I'd gone to California a few years ago for my Uncle Gene's memorial service. Flew down to San Diego; my cousin knew I was coming, but we hadn't told anyone else, including my Aunt Mary Lou. So it was a major surprise when Cousin Erin drove my Aunt to the airport and there I was coming down the hall.


I had a layover in Phoenix on the way back to Utah; after getting into the air, the flight was virtually "as the crow flies" - due north. Never even felt the plane bank, and didn't even have to circle Salt Lake International. Smoothest flight I'd ever been on.

As I always fly with a window seat, there's always a chance I'd get crowded out by a seat mate, and I did on that flight.

By two friars.
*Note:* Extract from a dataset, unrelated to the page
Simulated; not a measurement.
{"formula": "Sc6MoBi2", "space_group": "P-62m", "property": "Bader charges", "method": {"name": "r²SCAN, with Bader's analysis of the density", "program": "our DFT code", "known_error": "In our tests on over 100 crystals, our DFT code's and VASP's mean charges of an element differed by 0.01 e in the median, and by about 0.3 e at most, in perchlorates, where our DFT code's match a calculation with all the electrons."}, "notes": ["Sites are numbered by element in the order of the structure's list, and are given only where an element's atoms differ by 0.05 e or more.", "A Bader charge is not an oxidation state: in a salt it's usually smaller, and in an alloy it also counts how the atoms share the space.", "Our own script averages the atoms' charges, and gives any maximum of the density on a bond between two like atoms of a non-metal or metalloid to those atoms.", "Electrons between the atoms, as in an electride, count as an atom's unless the density has a maximum there.", "The values leave out spin–orbit coupling."], "values": {"mean_charges_e": {"Sc": 1.31, "Mo": -3.86, "Bi": -2.01}, "charges_of_unlike_sites_e": {"Sc1": 1.38, "Sc2": 1.25}, "mean_basin_volumes_Å3": {"Sc": 14.0, "Mo": 45.6, "Bi": 41.8}}, "structure": {"cell": {"a": 7.731, "c": 4.12}, "sites": [["Sc", "3f", 0.3913, 0, 0], ["Sc", "3g", 0.7663, 0, 0.5], ["Mo", "1a", 0, 0, 0], ["Bi", "2d", "1/3", "2/3", 0.5]], "relaxed_in": "r²SCAN", "starting_structure": "a guess, made by putting other elements into another crystal's structure, and relaxing or resizing it with learned potentials"}, "ground_state": {"method": "r²SCAN", "program": "our DFT code", "energy_above_hull_meV_per_atom": 0, "magnetic_order": "none"}, "run_times": {"this_property": ["Our DFT code, r²SCAN single point with Bader charges (9 atoms, 588 k-points): 35 s on 4 vCPUs (AMD EPYC)."]}}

Really.

So as we flew along, the younger of the two Franciscan types asked what the rock formations were, down below. We'd been flying for a while by then, and as I looked down, I said "Oh, that's Bryce Canyon."

At least it looked like Bryce Canyon.

A while later, there again were formations of the red variety, and again the question was asked what it was. As I looked down, I said "Oh. I guess the ones we saw before were in Sedona, Arizona. That's Bryce Canyon."

He didn't ask again about the geography so far below.

So what prompted all that? Heather Armstrong has, in a post today, a photo from aboard an airplane and the immortal words "...At least, I think this is Lake Mead."

Turns out I'm not the only one geographically-challenged. At least from above.